Both the car and garage it was in were destroyed in an Israeli airstrike in July 2024, however, and he now struggles to get anywhere.
But at least Muin and his family were at home for the Eid, even if their home is in ruins.
Most people in Gaza are not.
Ehab Nafez Shallah, 45, and his family left their home in the first week of the Israeli attacks, on 13 October 2023. They ended up displaced in a school in Deir al-Balah. Their home is completely destroyed, and they have no shelter other than the tent they are staying in.
“We didn’t find even one room to settle in,” Ehab, a former customs officer, told The Electronic Intifada.
Like almost everyone else, he and his wife and their seven children struggled with the famine last Ramadan. And now, with crossings closed again, food prices have spiked and famine looms again.
Like last year, Ehab buys whatever food he can find. And things are quickly returning to how they were then.
“Cooking gas, which was available in the market during the ceasefire, is now nonexistent in the city,” Ehab said.
The fear of Israel’s indiscriminate violence is also back. People had the opportunity to pray in mosques during the ceasefire, but few try now for fear of being targeted.
At least, said Ehab, grasping for small mercies, his family is together.
“Gatherings are better because my family and I are in one place,” Ehab said.
Watching from afar
Islam Ahmad Shallah, 35, left Gaza in March 2017.
He struggled to find stable work, however, so when an opportunity arose to work with his brother in Qatar, he took it.
There, Islam built a new life. He got married, and he and wife now have a son and daughter.
But his parents and siblings remained in Gaza, and Islam fondly remembers the festive season at home.
“Ramadan in Gaza was the best,” Islam said about being surrounded by family and familiar faces. His days were spent working or studying, followed by a nap in the afternoon.
“I loved seeing my friends and shopping for my parents before sunset,” he recalled.
Now, while his life has improved in Qatar, where he is a site operations manager for a construction company, he watches with horror what is happening back home.
His family is divided. His parents and two brothers are in the north, and his sister and another brother are in the south.
Having lived through Israel’s aggressions in 2008, 2012 and 2014, Islam knew how hard it would be to stay in contact.

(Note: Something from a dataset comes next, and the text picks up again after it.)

Simulation summary

RS-DDH predicts that the neutral fluorine vacancy (V_{F}) (site 2 of 2) in PbLi2F6 (R3, no. 146) (periodic cell with 36 atoms) (remark: doubtful) has a computed widest gap near the Fermi level of 3.990 eV.
PET-OMAD-S (machine-learned potential) predicts that aluminum-site gallium (Ga_{Al}) (site 6 of 6) in Al6N2P3As (Cm, no. 8) (1-in-18 replacement) has a substitution energy of 0.69 eV.
PBEsol+D3(BJ) predicts that Ag4In2B2PSe7 (P1) (close pair) (remark: doubtful: it includes the strain energy of another functional's geometry) has an interaction energy of the pair (negative for attraction) of 0.031 eV.
N12 gives tungsten-site zirconium (Zr_{W}) in WTa6Ti (Pm-3, no. 200) (1-in-4 replacement) a density of states within about 0.4 eV of the Fermi level of 1.050 states/eV per atom.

Still, he tried, mainly communicating over the internet when his family had access.
That wasn’t always.
“The longest I went without hearing from them was about a week,” he said.
Last Ramadan was particularly difficult for Islam in Qatar.

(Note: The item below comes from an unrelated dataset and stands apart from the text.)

Calculations on monoclinic Sb2STe2 [Cm, monoclinic] (P = 4.5 GPa) with r²SCAN+D3(BJ) yield a longest distance from Sb to its first shell of neighbours of 3.114 Å and a change in volume of -12.74 %.
Calculations on orthorhombic Ni2GaSb [Pmn2_1, orthorhombic] ((001)-plane biaxial strain: +1.2%) with PBEsol yield a longest distance from Sb to its first shell of neighbours of 2.617 Å and a strain normal to the (001) plane of -1.889 %.
With PBEsol, we obtain for orthorhombic Au2PbPSb [Amm2, orthorhombic] a longest distance from Sb to its first shell of neighbours of 2.569 Å.
Calculations on SbGaSe2Te [Cm] (+2% biaxial strain in the (100) plane) with PBE+D3(BJ) yield a longest distance from Sb to its first shell of neighbours of 3.094 Å and a strain normal to the (100) plane of -2.633 %.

“We didn’t celebrate at all – no decorations, nothing,” he said. “Gaza was being bombed 24/7. I was always afraid something would happen to my family.”
Both his family and he enjoyed the brief respite the ceasefire offered.
“My parents finally left the tent and moved into a small apartment with my sister,” Islam said.
Food was coming in and prices had dropped a little.
But now, it’s back to the prior desperate situation, and Islam is back to watching events from afar with growing apprehension.
“For me, life did not change as I am still afraid [for] my family. I won’t be at peace until the Rafah crossing opens and I can see them.”
Khaled Al-Qershali is a writer and translator.